Summer Bridge Program Newsletter Template: How to Communicate with Families Before the Program Starts

By Adi Ackerman·May 27, 2026·6 min read

Parent reviewing a summer bridge program newsletter with their child at a kitchen table with school materials spread out

Summer bridge programs serve students during the weeks between the end of one school year and the start of the next, with the goal of maintaining academic skills, building confidence, and preparing students for the year ahead. They require families to give up summer time for academic programming, and they ask students to engage with learning when their friends may not be. A strong newsletter that explains the value, handles the logistics clearly, and motivates genuine buy-in from both families and students makes a real difference in attendance and engagement.

This template covers what to include, how to frame the program positively, and five topic ideas that set students and families up to arrive ready on day one.

When to send it

Send the first summer bridge newsletter two to three weeks before the program starts. Families finalizing summer plans need this lead time. Send a second, logistics-focused newsletter one week before the first day. The second newsletter can be shorter and more practical: what to bring, where to go, what the first day looks like.

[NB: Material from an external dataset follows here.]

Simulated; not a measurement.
{"formula": "V2O3(OH)3", "space_group": "P-1", "property": "electric field gradients and quadrupole couplings", "method": {"name": "r²SCAN+U (U = 1 eV on V)", "program": "dft", "known_error": "In our tests on 74 crystals, none a known magnet or with a U, 83 quadrupole couplings lay typically 10% from the measured ones, but small ones can be far off, and in four salts with nearly degenerate d orbitals Fe's Mössbauer splittings were mostly 1.6 to 3 times too large."}, "notes": ["The gradients are for atoms at rest. Vzz is the tensor's principal value of largest size. A coupling is the size of eQVzz/h, for the isotope's tabulated quadrupole moment Q (Stone, IAEA, INDC(NDS)-0833, 2021). A site's number counts its element's sites in the structure's order.", "The gradients are those of the magnetic state, whose order, uneven filling of the orbitals or slight distortion can give a site a gradient or an asymmetry that the structure's symmetry forbids. Where it makes a site's atoms differ, the largest is given. An NQR line leaves out the hyperfine field of that order, which would split it.", "Our tests had no ²H. Where water or a CH₃, NH₃ or NH₄ group turns, a measured coupling is an average, and can be far smaller.", "The remaining notes are on the crystal's structure and ground state.", "r²SCAN+U can choose the wrong magnetic order, or give one to a crystal that really has none.", "A U can give moments to a compound with one d electron that really has none, as it does the metal SrVO₃, and VO₂, whose ions really pair.", "With a U, an order of the d orbitals can distort a crystal far more than it really does."], "caution": "Some of these results are doubtful; see the notes after them.", "structure": {"cell": {"a": 9.034, "b": 9.848, "c": 10.194, "alpha": 77.94, "beta": 89.32, "gamma": 81.71}, "sites": [["V", "2i", 0.0751, 0.4964, 0.1163], ["V", "2i", 0.0895, 0.4855, 0.6136], ["V", "2i", 0.1485, 0.975, 0.2569], ["V", "2i", 0.1646, 0.9695, 0.7661], ["V", "2i", 0.3447, 0.0287, 0.4822], ["V", "2i", 0.3486, 0.0223, 0.9907], ["V", "2i", 0.4117, 0.5118, 0.1329], ["V", "2i", 0.4168, 0.5138, 0.6345], ["O", "2i", 0.0078, 0.8929, 0.7163], ["O", "2i", 0.0113, 0.8879, 0.216], ["O", "2i", 0.0346, 0.6099, 0.7537], ["O", "2i", 0.0367, 0.6114, 0.2509], ["O", "2i", 0.0717, 0.3896, 0.9934], ["O", "2i", 0.077, 0.3862, 0.4979], ["O", "2i", 0.1828, 0.1071, 0.0827], ["O", "2i", 0.1853, 0.1055, 0.576], ["O", "2i", 0.2002, 0.8739, 0.9164], ["O", "2i", 0.2132, 0.8935, 0.4111], ["O", "2i", 0.2262, 0.6073, 0.0408], ["O", "2i", 0.232, 0.6107, 0.5439], ["O", "2i", 0.26, 0.3934, 0.2006], ["O", "2i", 0.2692, 0.3917, 0.71], ["O", "2i", 0.2828, 0.101, 0.8321], ["O", "2i", 0.301, 0.1252, 0.3337], ["O", "2i", 0.3134, 0.8845, 0.6737], ["O", "2i", 0.3152, 0.8913, 0.1655], ["O", "2i", 0.4198, 0.6127, 0.2499], ["O", "2i", 0.4273, 0.6159, 0.7507], ["O", "2i", 0.4614, 0.3894, 0.5011], ["O", "2i", 0.4609, 0.3915, 0.998], ["O", "2i", 0.4868, 0.1148, 0.0308], ["O", "2i", 0.4894, 0.1056, 0.5396], ["H", "2i", 0.0207, 0.7127, 0.7346], ["H", "2i", 0.0261, 0.714, 0.2305], ["H", "2i", 0.1386, 0.2033, 0.5425], ["H", "2i", 0.1395, 0.2058, 0.053], ["H", "2i", 0.2078, 0.7063, 0.9957], ["H", "2i", 0.2149, 0.7063, 0.4913], ["H", "2i", 0.2773, 0.299, 0.2567], ["H", "2i", 0.2853, 0.2945, 0.7584], ["H", "2i", 0.3625, 0.786, 0.7087], ["H", "2i", 0.3627, 0.7934, 0.1997], ["H", "2i", 0.4727, 0.2893, 0.019], ["H", "2i", 0.4776, 0.2872, 0.5249]], "relaxed_in": "r²SCAN+U (U = 1 eV on V)", "starting_structure": "a calculated one from the Alexandria database"}, "values": {"sites": {"V1": {"Vzz_1e21_V_per_m2": 4.49, "asymmetry": 0.43, "Vzz_axis": "at 45° to its shortest bond (to O)", "isotope": "51V", "quadrupole_coupling_size_MHz": 5.64, "highest_NQR_line_MHz": 1.19}, "V2": {"Vzz_1e21_V_per_m2": 5.71, "asymmetry": 0.53, "Vzz_axis": "at 19° to its shortest bond (to O)", "isotope": "51V", "quadrupole_coupling_size_MHz": 7.18, "highest_NQR_line_MHz": 1.49}, "V3": {"Vzz_1e21_V_per_m2": 7.47, "asymmetry": 0.76, "Vzz_axis": "at 87° to its shortest bond (to O)", "isotope": "51V", "quadrupole_coupling_size_MHz": 9.39, "highest_NQR_line_MHz": 1.89}, "V4": {"Vzz_1e21_V_per_m2": -3.95, "asymmetry": 0.34, "Vzz_axis": "at 12° to its shortest bond (to O)", "isotope": "51V", "quadrupole_coupling_size_MHz": 4.97, "highest_NQR_line_MHz": 1.05}, "V5": {"Vzz_1e21_V_per_m2": 5.0, "asymmetry": 0.91, "Vzz_axis": "at 76° to its shortest bond (to O)", "isotope": "51V", "quadrupole_coupling_size_MHz": 6.29, "highest_NQR_line_MHz": 1.23}, "V6": {"Vzz_1e21_V_per_m2": 4.38, "asymmetry": 0.16, "Vzz_axis": "at 70° to its shortest bond (to O)", "isotope": "51V", "quadrupole_coupling_size_MHz": 5.51, "highest_NQR_line_MHz": 1.18}, "V7": {"Vzz_1e21_V_per_m2": 4.78, "asymmetry": 0.56, "Vzz_axis": "at 35° to its shortest bond (to O)", "isotope": "51V", "quadrupole_coupling_size_MHz": 6.0, "highest_NQR_line_MHz": 1.24}, "V8": {"Vzz_1e21_V_per_m2": 5.16, "asymmetry": 0.57, "Vzz_axis": "at 31° to its shortest bond (to O)", "isotope": "51V", "quadrupole_coupling_size_MHz": 6.48, "highest_NQR_line_MHz": 1.34}, "O1": {"Vzz_1e21_V_per_m2": -4.26, "asymmetry": 0.26, "isotope": "17O", "quadrupole_coupling_size_MHz": 2.63, "highest_NQR_line_MHz": 0.78}, "O2": {"Vzz_1e21_V_per_m2": -3.96, "asymmetry": 0.52, "isotope": "17O", "quadrupole_coupling_size_MHz": 2.45, "highest_NQR_line_MHz": 0.702}, "O3": {"Vzz_1e21_V_per_m2": 9.39, "asymmetry": 0.47, "isotope": "17O", "quadrupole_coupling_size_MHz": 5.81, "highest_NQR_line_MHz": 1.68}, "O4": {"Vzz_1e21_V_per_m2": 9.29, "asymmetry": 0.67, "isotope": "17O", "quadrupole_coupling_size_MHz": 5.75, "highest_NQR_line_MHz": 1.61}, "O5": {"Vzz_1e21_V_per_m2": -1.76, "asymmetry": 0.59, "isotope": "17O", "quadrupole_coupling_size_MHz": 1.09, "highest_NQR_line_MHz": 0.308}, "O6": {"Vzz_1e21_V_per_m2": 2.23, "asymmetry": 0.58, "isotope": "17O", "quadrupole_coupling_size_MHz": 1.38, "highest_NQR_line_MHz": 0.391}, "O7": {"Vzz_1e21_V_per_m2": 9.58, "asymmetry": 0.9, "isotope": "17O", "quadrupole_coupling_size_MHz": 5.93, "highest_NQR_line_MHz": 1.59}, "O8": {"Vzz_1e21_V_per_m2": 8.82, "asymmetry": 0.57, "isotope": "17O", "quadrupole_coupling_size_MHz": 5.46, "highest_NQR_line_MHz": 1.55}, "O9": {"Vzz_1e21_V_per_m2": -2.34, "asymmetry": 0.61, "isotope": "17O", "quadrupole_coupling_size_MHz": 1.45, "highest_NQR_line_MHz": 0.409}, "O10": {"Vzz_1e21_V_per_m2": 1.16, "asymmetry": 0.88, "isotope": "17O", "quadrupole_coupling_size_MHz": 0.719, "highest_NQR_line_MHz": 0.194}, "O11": {"Vzz_1e21_V_per_m2": 9.43, "asymmetry": 0.65, "isotope": "17O", "quadrupole_coupling_size_MHz": 5.84, "highest_NQR_line_MHz": 1.64}, "O12": {"Vzz_1e21_V_per_m2": 10.4, "asymmetry": 0.57, "isotope": "17O", "quadrupole_coupling_size_MHz": 6.47, "highest_NQR_line_MHz": 1.84}, "O13": {"Vzz_1e21_V_per_m2": 9.73, "asymmetry": 0.58, "isotope": "17O", "quadrupole_coupling_size_MHz": 6.02, "highest_NQR_line_MHz": 1.71}, "O14": {"Vzz_1e21_V_per_m2": 10.6, "asymmetry": 0.54, "isotope": "17O", "quadrupole_coupling_size_MHz": 6.55, "highest_NQR_line_MHz": 1.87}, "O15": {"Vzz_1e21_V_per_m2": 1.5, "asymmetry": 0.2, "isotope": "17O", "quadrupole_coupling_size_MHz": 0.93, "highest_NQR_line_MHz": 0.277}, "O16": {"Vzz_1e21_V_per_m2": 1.38, "asymmetry": 0.91, "isotope": "17O", "quadrupole_coupling_size_MHz": 0.856, "highest_NQR_line_MHz": 0.23}, "O17": {"Vzz_1e21_V_per_m2": 7.74, "asymmetry": 0.58, "isotope": "17O", "quadrupole_coupling_size_MHz": 4.79, "highest_NQR_line_MHz": 1.36}, "O18": {"Vzz_1e21_V_per_m2": 8.9, "asymmetry": 0.86, "isotope": "17O", "quadrupole_coupling_size_MHz": 5.51, "highest_NQR_line_MHz": 1.49}, "O19": {"Vzz_1e21_V_per_m2": 2.77, "asymmetry": 0.64, "isotope": "17O", "quadrupole_coupling_size_MHz": 1.72, "highest_NQR_line_MHz": 0.482}, "O20": {"Vzz_1e21_V_per_m2": 2.8, "asymmetry": 0.47, "isotope": "17O", "quadrupole_coupling_size_MHz": 1.73, "highest_NQR_line_MHz": 0.499}, "O21": {"Vzz_1e21_V_per_m2": 9.88, "asymmetry": 0.56, "isotope": "17O", "quadrupole_coupling_size_MHz": 6.12, "highest_NQR_line_MHz": 1.74}, "O22": {"Vzz_1e21_V_per_m2": 9.45, "asymmetry": 0.59, "isotope": "17O", "quadrupole_coupling_size_MHz": 5.85, "highest_NQR_line_MHz": 1.66}, "O23": {"Vzz_1e21_V_per_m2": -3.17, "asymmetry": 0.9, "isotope": "17O", "quadrupole_coupling_size_MHz": 1.96, "highest_NQR_line_MHz": 0.528}, "O24": {"Vzz_1e21_V_per_m2": -4.03, "asymmetry": 0.21, "isotope": "17O", "quadrupole_coupling_size_MHz": 2.49, "highest_NQR_line_MHz": 0.742}, "H1": {"Vzz_1e21_V_per_m2": 3.5, "asymmetry": 0.05, "isotope": "2H", "quadrupole_coupling_size_MHz": 0.242, "highest_NQR_line_MHz": 0.184}, "H2": {"Vzz_1e21_V_per_m2": 3.55, "asymmetry": 0.05, "isotope": "2H", "quadrupole_coupling_size_MHz": 0.245, "highest_NQR_line_MHz": 0.187}, "H3": {"Vzz_1e21_V_per_m2": 3.33, "asymmetry": 0.06, "isotope": "2H", "quadrupole_coupling_size_MHz": 0.23, "highest_NQR_line_MHz": 0.176}, "H4": {"Vzz_1e21_V_per_m2": 3.54, "asymmetry": 0.07, "isotope": "2H", "quadrupole_coupling_size_MHz": 0.245, "highest_NQR_line_MHz": 0.188}, "H5": {"Vzz_1e21_V_per_m2": 3.56, "asymmetry": 0.06, "isotope": "2H", "quadrupole_coupling_size_MHz": 0.246, "highest_NQR_line_MHz": 0.188}, "H6": {"Vzz_1e21_V_per_m2": 3.78, "asymmetry": 0.06, "isotope": "2H", "quadrupole_coupling_size_MHz": 0.261, "highest_NQR_line_MHz": 0.2}, "H7": {"Vzz_1e21_V_per_m2": 3.63, "asymmetry": 0.06, "isotope": "2H", "quadrupole_coupling_size_MHz": 0.251, "highest_NQR_line_MHz": 0.192}, "H8": {"Vzz_1e21_V_per_m2": 3.84, "asymmetry": 0.05, "isotope": "2H", "quadrupole_coupling_size_MHz": 0.266, "highest_NQR_line_MHz": 0.203}, "H9": {"Vzz_1e21_V_per_m2": 2.82, "asymmetry": 0.06, "isotope": "2H", "quadrupole_coupling_size_MHz": 0.195, "highest_NQR_line_MHz": 0.149}, "H10": {"Vzz_1e21_V_per_m2": 3.17, "asymmetry": 0.07, "isotope": "2H", "quadrupole_coupling_size_MHz": 0.219, "highest_NQR_line_MHz": 0.168}, "H11": {"Vzz_1e21_V_per_m2": 3.66, "asymmetry": 0.05, "isotope": "2H", "quadrupole_coupling_size_MHz": 0.253, "highest_NQR_line_MHz": 0.193}, "H12": {"Vzz_1e21_V_per_m2": 3.72, "asymmetry": 0.05, "isotope": "2H", "quadrupole_coupling_size_MHz": 0.257, "highest_NQR_line_MHz": 0.196}}}, "ground_state": {"method": "r²SCAN+U", "program": "dft", "energy_above_hull_meV_per_atom": 46, "magnetic_order": "ferrimagnetic", "kind_of_order_is_decided_in_this_method": false}, "notes_on_the_results": {"notes": ["By Löwdin's projections, V2's d orbitals hold 3.16 electrons, and dxy + dx²−y² − (dxz + dyz)/2 − dz² is +0.45, with z along the axis of Vzz; V3's d orbitals hold 3.14 electrons, and dxy + dx²−y² − (dxz + dyz)/2 − dz² is +0.10, with z along the axis of Vzz; V8's d orbitals hold 3.14 electrons, and dxy + dx²−y² − (dxz + dyz)/2 − dz² is +0.43, with z along the axis of Vzz. These counts move charge from anions to cations, so they compare only between sites with like neighbours, and to about 0.03 electron. A positive imbalance makes Vzz more positive, but uneven p orbitals, which aren't counted, often outweigh it.", "Where the asymmetry is near 1, Vzz's sign and axis say little.", "The remaining notes are on the crystal's structure and ground state.", "The crystal's relaxation began in space group C2/c with 22 atoms in the primitive cell, and didn't keep that symmetry.", "Another structure of this formula, one from Alexandria in space group Cc, lies 9 meV per atom below the crystal.", "Against the structure on which the magnetic orders were first compared, the lowest one's relaxation strains the crystal by up to 1.1% and shifts atoms by up to 0.17 Å.", "The electrons with a U may settle in several states, and this is the lowest that a search found in this cell."]}, "run_times": {"this_property": ["r²SCAN+U single point with electric field gradients (88 atoms, 144 k-points, spin-polarised): 9.1 min on 32 vCPUs (Intel Xeon).", "r²SCAN+U single point (88 atoms, 144 k-points, spin-polarised): 9.6 min on 32 vCPUs (Intel Xeon).", "Together these used 10 vCPU-hours."]}}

How to structure the first newsletter

A five-section structure covers the purpose, the program details, and the motivational framing the newsletter needs to do its job:

  1. What the program is and what students will gain. A brief, positive description of the summer bridge program's purpose. Frame it around preparation, growth, and learning rather than catching up or remediation.
  2. Program schedule and logistics. Dates, hours, location, transportation information, lunch or snack details, and what to bring. Make this section scannable with bullet points.
  3. What the curriculum looks like. A brief description of the subjects or skills students will focus on, how the program differs from the regular school year, and any special activities or field trips planned. Summer programs that include hands-on, project-based, or experiential learning are worth highlighting.
  4. Acknowledgment of the family commitment. A direct, warm note that you know families are choosing to give up summer time for this program and that the school values that choice. This framing changes the relationship between the program and the families it serves.
  5. Who to contact with questions. A specific name, email, and phone number for the program coordinator or lead teacher. Families with questions about logistics, placement, or special needs should know exactly who to reach.

Five topic ideas for the summer bridge newsletter

1. The research on summer learning loss. Students can lose significant academic ground over the summer, particularly in math and reading. A brief note in the newsletter on why summer learning matters, framed as an opportunity rather than a scare tactic, gives families a concrete reason to prioritize attendance. Keep it brief and positive.

2. What makes this program different from the regular school year. Many families worry that summer school means more of what was not working during the year. A newsletter that describes how the summer program's pacing, approach, or activities differ from the regular school year addresses that concern directly. If the program includes hands-on projects, outdoor learning, or a different daily structure, say so.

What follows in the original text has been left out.